[AT] OT Redbud/asparagus

Cecil Monson cmonson at hvc.rr.com
Sat Apr 23 05:00:25 PDT 2005


    No, this isn't the food List but this week it has come close, hasn't 
it?  It is a sign
that winter is about over and we can get busy outside pretty soon. I've 
been down
to the garden and am making plans for the coming season.
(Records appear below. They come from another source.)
At12 -0.00678 0.03664 -0.01992
At13 0.00013 0.00029 -0.00016
At14 0.00010 0.00024 0.00000
At15 0.00054 0.00030 -0.00060
At16 -0.00037 -0.00020 -0.00025
At17 0.00091 0.00030 0.00037
At18 0.03167 0.06454 0.03348
At19 -0.00012 -0.00018 -0.00067
At20 -0.00008 -0.00038 0.00012

Al3 moved by 0.00000 -0.01500 0.00001; energy -365139.075378
Mg1 0.00089 0.00005 -0.00001
Mg2 -0.00064 -0.00009 -0.00030
Mg3 -0.00040 -0.00062 0.00018
Mg4 0.00018 0.00067 -0.00022
Al1 0.01198 -0.00051 -0.00396
Al2 -0.00050 0.00183 0.00042
Al3 0.02214 0.11075 0.03020
Al4 -0.00022 -0.00044 0.00129
At1 -0.00120 0.00005 0.00146
At2 -0.00198 0.00275 -0.00060
At3 0.00038 -0.00031 0.00009
At4 -0.00003 0.00022 0.00003
At5 -0.00042 -0.00024 -0.00105
At6 -0.00002 -0.00016 0.00006
At7 0.00047 -0.00266 0.00076
At8 -0.00149 -0.00431 -0.00183
At9 -0.00012 -0.00001 -0.00007
At10 -0.00060 0.00024 -0.00030
At11 -0.00046 -0.00360 -0.00943
At12 0.00470 -0.03545 0.02021
At13 -0.00006 -0.00019 -0.00010
At14 -0.00016 0.00026 -0.00012
At15 0.00051 0.00034 -0.00087
At16 0.00041 -0.00030 0.00040
At17 -0.00075 -0.00043 -0.00039
At18 -0.03364 -0.06745 -0.03532
At19 0.00103 -0.00066 -0.00068
At20 -0.00002 0.00029 0.00010

Al3 moved by 0.00107 0.00181 0.01485; energy -365139.074745
Mg1 -0.00046 -0.00038 0.00198
Mg2 -0.00022 0.00037 0.00202
Mg3 -0.00010 -0.00013 0.00187
Mg4 0.00079 0.00013 0.00168
Al1 0.00510 -0.00359 -0.01549
Al2 -0.00067 0.00070 0.00182
Al3 -0.02131 -0.04196 -0.19214
Al4 -0.00031 -0.00168 0.00157
At1 -0.00051 0.00001 0.00624
At2 -0.00188 0.00030 0.00209
At3 -0.00002 -0.00013 -0.00106
At4 -0.00001 -0.00009 -0.00087
At5 -0.00014 -0.00001 -0.00017
At6 -0.00007 -0.00003 -0.00064
At7 -0.00025 0.00007 -0.00127
At8 -0.01634 0.00529 0.01642
At9 0.00033 0.00008 -0.00023
At10 -0.00007 0.00031 -0.00036
At11 0.00508 0.00947 0.13374
At12 0.00429 -0.01514 0.01596
At13 0.00024 0.00010 -0.00114
At14 -0.00009 0.00010 -0.00100
At15 0.00072 0.00064 -0.00043
At16 0.00008 -0.00025 -0.00044
At17 0.00062 0.00021 -0.00134
At18 0.02508 0.04593 0.03153
At19 0.00025 -0.00028 0.00011
At20 -0.00018 -0.00001 -0.00041

Al3 moved by -0.00107 -0.00181 -0.01485; energy -365139.074790
Mg1 0.00046 0.00039 -0.00198
Mg2 0.00022 -0.00038 -0.00202
Mg3 -0.00048 -0.00030 -0.00148
Mg4 -0.00022 0.00030 -0.00206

    As to asparagus, we never boil asparagus. We steam it in a vegetable 
steamer.
And as a matter of fact, we do quite a few vegetables that way. 
Asparagus only
needs to be thoroughly heated anyhow - a couple minutes in the steamer 
will do it
nicely. We serve it with butter or with a white sauce depending on how 
we feel that
day. All the white sauce is is a white gravy similar to sausage or 
chipped beef gravy
and easy to make.  And we cut ours just like H. L. and Ron Cook, cut 
just below
the surface with a sharp knife.

    Before I comment on grits (pronounced "grih-yuts" most places I've 
been down
south) I want to say that before I retired, I had men working in the 
South for years.
Generally speaking from North Carolina on the east to Tennessee on the 
north,
Louisiana on the west and southern Florida to the south. They had a 
standing order
to find me any small southern cafe that served a buffet noon meal and an 
invitation
to join me at my expense for lunch. I loved those buffet meals - 
generally they were
put on by 3 or 4 town women who did the cooking, served the food and 
cleaned up
afterwards for something to do and make some extra money. The menu was 
always
about the same - plenty of vegetables, greens with bacon, black eyed 
peas, butter
beans, several kinds of potatoes, some kind of squash, hush puppies as 
well as pone
and cornbread, bread sticks, pork rinds, several kinds of barbecued 
meats, ham,
sausage, and generally two kinds of gravy and spicy rice. Not much room 
left for
dessert but there was usually some kind of cake or pie and soft ice 
cream. And the
iced tea never stopped coming. A great meal and generally the places 
were crowded
between 12:00 noon and 1:00 and then we were all gone at the same time. 
All working
guys looking for a good meal.

    But, grih-yuts were something else, Never could get a taste for 
them. My idea of a
good breakfast was sausage, scrambled eggs with plenty of bacon on the 
side, spicy
rice  and fried potatoes with sausage gravy over the top.  Corn bread on 
the side would
make the meal complete.

     But grih-yuts, no thanks. I rated grits just below some of the 
other foods on my don't
ever eat list - like artichokes, chokecherries, french fried ants and so 
on. Thanks anyhow
but I'll stick to corn made into pone any day or cornbread or hush 
puppies but grits, no,
I think I'll just skip them, thank you.